Constellations

photographer Yuir Palmin
written by Kiril Ass

PDF Download: Click here.
 

Yuri Palmin’s talent was developing alongside the rapid evolvement of the Russian post-soviet architecture. He was the first to picture its first realisations, and to make them known around the country on the pages of the newborn architectural press. His purist geometric style went hand in hand with the new Russian modernism, finally freed of the state control, and delving into the almost free market of form and expression. But there he found the trap, awaiting those seeking depth in the simple form: most of the architects he photographed gained commercial success, and the architecture they promoted turned to be easily adopted, both, for the mass market of malls and offices, and the pseudo-elitist market of the nouveau riche housing.
The architecture he was looking for became the new ordinary, losing on the way any trace of ingenuity, or artistry, or at least finesse. Twenty-five years after the fall of communism Russian cities are filled with endless sprawl of poorly copied or misunderstood concepts, immortalised in the ever-growing numbers of European-wanna-be buildings, while his former favourites sport large offices with projects lacking depth or genius. In the meantime Palmin went on in his art, searching for new meanings.

 

His work lately departs from the architecture everybody loves, for the architecture everybody misses. Meaning the routine architecture which is standing here unnoticed, or ignored, or despised. The architecture which is un-read by both, the general public, and most of those who are deemed professionals. But Yuri possesses the knowledge of reading this cypher—and reading it out loud. This mastery of reading was well summarised in a saying by Igor Palmin—a prominent Russian photographer, and Yuri’s father and teacher: photography is not what I see, it is what I have seen. This virtuose seeing is central to the artistic quality of Yuri’s photographs, which could often induce laughter with their comic juxtapositions of irrelevant objects so often superimposed in the Russian landscape—just to strike you in the very next moment with the utter improbability of the complicated rhythm, or vibrant Rothko colour, or the structure depicted. And then the spectator finds himself overwhelmed by the depth of the not-so-ordinary reality he witnesses every day, leaving it unnoticed.
After all, poetry is made just of the same words we use daily without feeling them worth to remember—and Palmin’s photography provides us the quote marks both pulling two dimensions off our 4D experience, and providing us with not a frame—but a framework arranging the seen into not-so-readily-available metaphors.

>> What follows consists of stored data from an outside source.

Simulation summary

Ga3InP4 (P3m1, trigonal) / GFN1-xTB (tight binding) / atomic volume 23.2 Å³/atom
| formula | case | method | remark | result |
|---|---|---|---|---|
| MeOH adsorbed on bare TiN(111), ending in Ti | coverage 1.08 per nm², intact | rev-vdW-DF2 | at best metastable, as a reacted form is lower in r2SCAN+rVV10 | shortest O_ads–Ti_surf bond distance 2.30 angstrom |
| SiMe3(OH) adsorbed on bare C54-TiSi2(001) | coverage 0.64 per nm², intact | rev-vdW-DF2 | the thin slab distorts; the surface is metastable, as it has a lower form | shortest O_ads–Ti_surf bond distance 2.15 angstrom |
| acetylacetone (enol) adsorbed on bare anatase TiO2(101) | coverage 0.86 per nm², intact | r2SCAN+rVV10 | - | shortest O_ads–Ti_surf bond distance 2.19 angstrom; largest-magnitude change in O-H bond length on adsorption (signed) -0.027 angstrom; largest-magnitude change in C-O bond length on adsorption (signed) 0.016 angstrom; largest change in d(C–C) from the free to the adsorbed molecule -0.015 angstrom |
{"formula": "trifluoroacetylacetone (enol) adsorbed on hydroxylated monoclinic ZrO2(-111), with 4.5 bridging OH per nm²", "case": "non-dissociative adsorption, θ = 0.75 nm⁻²", "xc": "r2SCAN+rVV10", "remark": "at best metastable, as a reacted form is lower in r2SCAN+rVV10; a bond of the surface opens", "shortest bond from adsorbate O to surface Zr [Å]": 2.23, "shortest bond from adsorbate C to surface O [Å]": 1.41, "largest change in C-C bond length on adsorption [Å]": 0.135, "largest change in C-O bond length on adsorption [Å]": 0.119, "largest change in O-H bond length on adsorption [Å]": 0.025}
{"formula": "SiH2OCH3 adsorbed on Si-terminated ZrSi2(021) (axes c < a < b)", "xc": "rev-vdW-DF2", "shortest bond from adsorbate O to surface Zr [Å]": 2.35, "shortest bond from adsorbate Si to surface Si [Å]": 2.31, "shortest bond from adsorbate Si to surface Zr [Å]": 3.31, "C-H bond length within the adsorbate [Å]": 1.10, "C-O bond length within the adsorbate [Å]": 1.44, "O-Si bond length within the adsorbate [Å]": 1.71}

It resembles the old Scandinavian scaldic manner of kenning usage, when fairly distant visual compositions made, one employ one’s wit piercing through the quoted two dimensions not into the other two, but into the ideal world—to be introspectively rewarded by unexpected understanding of the yet unknown. Then poetry is made of memory—which is one of the proofs that time exists, and when drained off, the image falls into the arms of the spectator.

 

Yuri says his pictures fall in two main categories—those having to do with some architectural being, and those that are part of his memory. The difference could be outlined by the type of contemplation involved: meditating upon something, versus touching the stream of being. And then a spectator, if confronted by the fact that there is no that much difference—if the matter is an outstanding masterpiece, or a neglected structure of times long gone, or a mere coincidence—they all speak the same language of being here, and being here in perfectly aligned constellations, which is in so many ways similar to ours.